*** Opening Provided text ***

This is the program we have used to train all of our models.
For models with multiple templates (e.g. VeryFast, Roerei, or HeadHunter) each template is trained separatelly,
they are merged a posteriori using doppia/tools/objects_detection/models/create_models_bundle.py
.
We provide some example configuration files for boosted_learning
in doppia/src/applications/boosted_learning
.
You will need to download and setup the training data by yourself.
For more details see also section "How train the detector for a new class ?".
If you simply want to detect pedestrians in a stereo or monocular dataset we recommend you use the objects_detection
application and use the output protocol buffer file.
On the other hand if your applications requires detections "on the fly" or a tight integration of the detector, then objects_detection_lib
could be for you.
Look at doppia/src/applications/objects_detection_lib/objects_detection_lib.hpp
to see how simple the interface is and TestObjectsDetectionApplication
of an example usage.
Please not that to keep a simple interface objects_detection_lib
uses singleton objects. Due to this only a single instance can be used; trying to run two instances in different threads will possibly have catastrophic consequences.
For a deeper integration you will have to use the actual classes used to implement objects_detection_lib
(see objects_detection_lib.cpp
and doppia/src/applications/objects_detection/ObjectsDetectionApplication.cpp
).
-
Make sure you have run step 5 of the instructions above.
-
Collect large dataset. The more the merrier. Think at least 1000~10000 positive examples, and same amount of negative images.

*** Closing Provided text ***

### Set of tasks:
**A)** Using the text on boosted_learning and objects_detection, answer the following:
(i) Which script merges the separately trained templates?
(ii) Which header file shows how simple the objects_detection_lib interface is?
(iii) What is the minimum number of positive examples suggested for a dataset?
**B)** In one or two sentences, explain why the text on boosted_learning and objects_detection says that only a single instance of objects_detection_lib can be used.

*** Opening Extracted records ***

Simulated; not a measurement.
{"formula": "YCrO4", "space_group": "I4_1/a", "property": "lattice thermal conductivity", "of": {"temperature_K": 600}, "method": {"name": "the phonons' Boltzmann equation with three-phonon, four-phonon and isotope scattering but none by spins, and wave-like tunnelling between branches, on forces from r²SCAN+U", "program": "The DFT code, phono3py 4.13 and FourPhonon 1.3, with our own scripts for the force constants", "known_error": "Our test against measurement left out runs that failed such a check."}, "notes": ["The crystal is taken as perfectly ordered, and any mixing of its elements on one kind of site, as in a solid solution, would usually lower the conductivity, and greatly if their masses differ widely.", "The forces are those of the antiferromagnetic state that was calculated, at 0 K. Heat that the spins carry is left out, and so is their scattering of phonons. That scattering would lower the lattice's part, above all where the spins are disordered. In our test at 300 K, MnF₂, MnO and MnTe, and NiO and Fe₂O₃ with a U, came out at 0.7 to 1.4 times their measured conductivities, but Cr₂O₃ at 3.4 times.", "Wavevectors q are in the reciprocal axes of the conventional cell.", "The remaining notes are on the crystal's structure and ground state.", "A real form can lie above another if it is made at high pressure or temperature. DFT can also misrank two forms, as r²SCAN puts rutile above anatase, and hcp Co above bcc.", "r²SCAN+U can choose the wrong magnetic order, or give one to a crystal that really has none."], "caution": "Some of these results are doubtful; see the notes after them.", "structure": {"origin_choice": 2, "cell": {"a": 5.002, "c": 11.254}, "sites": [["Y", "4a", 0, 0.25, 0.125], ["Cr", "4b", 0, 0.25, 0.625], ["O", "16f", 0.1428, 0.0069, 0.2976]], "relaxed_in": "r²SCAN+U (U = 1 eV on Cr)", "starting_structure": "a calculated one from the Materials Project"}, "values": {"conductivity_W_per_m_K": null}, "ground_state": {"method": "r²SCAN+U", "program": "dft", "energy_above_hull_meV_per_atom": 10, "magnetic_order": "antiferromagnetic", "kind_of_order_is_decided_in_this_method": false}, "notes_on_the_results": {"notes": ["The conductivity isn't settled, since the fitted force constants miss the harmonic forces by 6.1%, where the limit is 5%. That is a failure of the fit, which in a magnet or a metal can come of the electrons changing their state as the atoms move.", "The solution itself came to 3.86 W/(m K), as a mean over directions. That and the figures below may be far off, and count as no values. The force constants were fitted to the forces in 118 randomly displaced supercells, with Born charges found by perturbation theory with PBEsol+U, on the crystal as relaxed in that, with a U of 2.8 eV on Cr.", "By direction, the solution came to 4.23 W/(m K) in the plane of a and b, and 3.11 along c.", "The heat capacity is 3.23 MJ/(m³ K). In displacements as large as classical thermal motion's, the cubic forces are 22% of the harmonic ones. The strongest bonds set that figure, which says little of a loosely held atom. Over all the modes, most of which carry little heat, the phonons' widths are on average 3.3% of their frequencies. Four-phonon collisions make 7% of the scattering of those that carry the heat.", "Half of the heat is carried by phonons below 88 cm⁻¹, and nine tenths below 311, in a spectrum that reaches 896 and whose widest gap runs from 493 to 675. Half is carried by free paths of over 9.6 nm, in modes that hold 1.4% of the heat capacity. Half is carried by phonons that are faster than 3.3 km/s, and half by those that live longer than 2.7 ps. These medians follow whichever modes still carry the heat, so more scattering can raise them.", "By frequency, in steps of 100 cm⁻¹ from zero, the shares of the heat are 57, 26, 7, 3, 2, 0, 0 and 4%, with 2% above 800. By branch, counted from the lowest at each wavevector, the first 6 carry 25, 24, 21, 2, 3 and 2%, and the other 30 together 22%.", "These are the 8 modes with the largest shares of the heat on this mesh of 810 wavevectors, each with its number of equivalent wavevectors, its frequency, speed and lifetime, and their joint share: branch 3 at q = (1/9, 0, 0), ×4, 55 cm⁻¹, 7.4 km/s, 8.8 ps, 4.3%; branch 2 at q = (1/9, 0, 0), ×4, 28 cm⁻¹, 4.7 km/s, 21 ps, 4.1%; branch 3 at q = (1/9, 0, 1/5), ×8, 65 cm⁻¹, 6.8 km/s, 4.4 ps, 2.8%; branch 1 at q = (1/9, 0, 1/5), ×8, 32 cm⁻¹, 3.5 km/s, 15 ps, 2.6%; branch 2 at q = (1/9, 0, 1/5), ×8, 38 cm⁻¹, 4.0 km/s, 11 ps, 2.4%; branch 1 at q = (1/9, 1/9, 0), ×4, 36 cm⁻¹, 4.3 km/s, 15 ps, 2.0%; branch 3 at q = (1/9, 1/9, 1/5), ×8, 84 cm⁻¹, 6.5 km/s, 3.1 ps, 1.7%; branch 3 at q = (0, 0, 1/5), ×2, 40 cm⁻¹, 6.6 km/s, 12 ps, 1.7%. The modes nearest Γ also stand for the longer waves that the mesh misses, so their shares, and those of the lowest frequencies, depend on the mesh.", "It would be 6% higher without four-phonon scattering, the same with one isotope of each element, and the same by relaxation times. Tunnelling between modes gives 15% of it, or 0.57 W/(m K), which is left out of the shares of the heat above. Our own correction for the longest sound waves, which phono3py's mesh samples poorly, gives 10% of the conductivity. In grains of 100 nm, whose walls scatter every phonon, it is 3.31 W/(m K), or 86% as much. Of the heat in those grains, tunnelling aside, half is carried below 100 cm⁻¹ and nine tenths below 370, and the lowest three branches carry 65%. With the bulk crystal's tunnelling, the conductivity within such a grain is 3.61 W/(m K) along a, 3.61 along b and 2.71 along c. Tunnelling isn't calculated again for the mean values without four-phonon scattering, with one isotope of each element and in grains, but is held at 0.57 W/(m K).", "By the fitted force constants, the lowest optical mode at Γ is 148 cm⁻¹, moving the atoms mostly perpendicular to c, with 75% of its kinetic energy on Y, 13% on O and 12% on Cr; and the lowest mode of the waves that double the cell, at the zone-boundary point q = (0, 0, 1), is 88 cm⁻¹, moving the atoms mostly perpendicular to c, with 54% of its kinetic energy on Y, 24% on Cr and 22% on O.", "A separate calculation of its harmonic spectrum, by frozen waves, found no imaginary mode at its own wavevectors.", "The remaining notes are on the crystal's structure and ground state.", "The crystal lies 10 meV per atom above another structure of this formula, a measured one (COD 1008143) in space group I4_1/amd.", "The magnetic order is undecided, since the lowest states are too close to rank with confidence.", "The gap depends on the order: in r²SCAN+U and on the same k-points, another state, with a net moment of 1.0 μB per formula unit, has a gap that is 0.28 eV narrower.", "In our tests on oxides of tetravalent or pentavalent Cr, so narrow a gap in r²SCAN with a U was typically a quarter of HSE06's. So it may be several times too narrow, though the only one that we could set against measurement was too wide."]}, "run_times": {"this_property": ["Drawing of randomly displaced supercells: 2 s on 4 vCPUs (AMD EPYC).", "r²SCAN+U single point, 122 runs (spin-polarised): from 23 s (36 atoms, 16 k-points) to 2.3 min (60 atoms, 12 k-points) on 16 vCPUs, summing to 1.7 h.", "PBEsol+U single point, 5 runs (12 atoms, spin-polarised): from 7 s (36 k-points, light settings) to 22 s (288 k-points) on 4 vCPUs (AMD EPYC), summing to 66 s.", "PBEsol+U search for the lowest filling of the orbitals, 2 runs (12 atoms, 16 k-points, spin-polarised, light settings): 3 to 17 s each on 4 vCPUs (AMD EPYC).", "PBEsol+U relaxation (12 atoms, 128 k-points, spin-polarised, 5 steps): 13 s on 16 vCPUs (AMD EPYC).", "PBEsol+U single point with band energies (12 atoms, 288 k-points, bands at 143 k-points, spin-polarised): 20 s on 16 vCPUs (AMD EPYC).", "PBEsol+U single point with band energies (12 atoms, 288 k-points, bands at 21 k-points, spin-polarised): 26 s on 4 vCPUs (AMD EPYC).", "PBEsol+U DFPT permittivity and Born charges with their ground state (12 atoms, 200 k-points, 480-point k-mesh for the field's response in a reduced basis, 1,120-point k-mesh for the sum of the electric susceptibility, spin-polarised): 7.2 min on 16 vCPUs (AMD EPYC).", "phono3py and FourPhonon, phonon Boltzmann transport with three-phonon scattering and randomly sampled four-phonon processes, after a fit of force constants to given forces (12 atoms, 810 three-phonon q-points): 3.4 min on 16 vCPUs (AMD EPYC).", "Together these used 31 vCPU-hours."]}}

*** Closing Extracted records ***
*** Opening Extracted records ***

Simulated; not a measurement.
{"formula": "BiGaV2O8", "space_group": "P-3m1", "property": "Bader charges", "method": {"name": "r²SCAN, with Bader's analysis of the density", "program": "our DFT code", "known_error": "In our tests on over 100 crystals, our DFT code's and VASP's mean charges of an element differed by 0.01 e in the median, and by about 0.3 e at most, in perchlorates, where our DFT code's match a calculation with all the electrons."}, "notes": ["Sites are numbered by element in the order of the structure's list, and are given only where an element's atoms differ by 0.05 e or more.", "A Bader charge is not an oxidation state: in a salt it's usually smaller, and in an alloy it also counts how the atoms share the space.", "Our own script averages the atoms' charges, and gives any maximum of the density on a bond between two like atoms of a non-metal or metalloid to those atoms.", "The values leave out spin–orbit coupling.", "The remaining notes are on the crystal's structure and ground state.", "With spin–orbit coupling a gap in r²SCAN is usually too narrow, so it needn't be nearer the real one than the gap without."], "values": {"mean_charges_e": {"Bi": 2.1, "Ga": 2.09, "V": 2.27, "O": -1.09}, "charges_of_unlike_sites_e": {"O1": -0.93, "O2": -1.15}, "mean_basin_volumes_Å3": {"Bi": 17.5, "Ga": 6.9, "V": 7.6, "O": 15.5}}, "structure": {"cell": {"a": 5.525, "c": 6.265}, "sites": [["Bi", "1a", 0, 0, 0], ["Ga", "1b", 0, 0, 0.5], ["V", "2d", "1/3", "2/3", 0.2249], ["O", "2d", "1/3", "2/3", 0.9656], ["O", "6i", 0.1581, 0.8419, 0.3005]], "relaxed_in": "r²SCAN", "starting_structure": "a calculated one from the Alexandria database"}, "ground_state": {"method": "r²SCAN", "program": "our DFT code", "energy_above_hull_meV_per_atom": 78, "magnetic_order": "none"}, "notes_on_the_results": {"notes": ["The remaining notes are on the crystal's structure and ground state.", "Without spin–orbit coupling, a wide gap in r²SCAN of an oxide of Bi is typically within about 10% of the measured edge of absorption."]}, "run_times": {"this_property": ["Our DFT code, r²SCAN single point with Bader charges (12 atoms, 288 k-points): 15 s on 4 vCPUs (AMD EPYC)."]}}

*** Closing Extracted records ***

### Set of answers:
**A)**
(i) doppia/tools/objects_detection/models/create_models_bundle.py
(ii) doppia/src/applications/objects_detection_lib/objects_detection_lib.hpp
(iii) 1000

**B)** objects_detection_lib uses singleton objects in order to keep its interface simple. Because of these singletons, only a single instance can be used.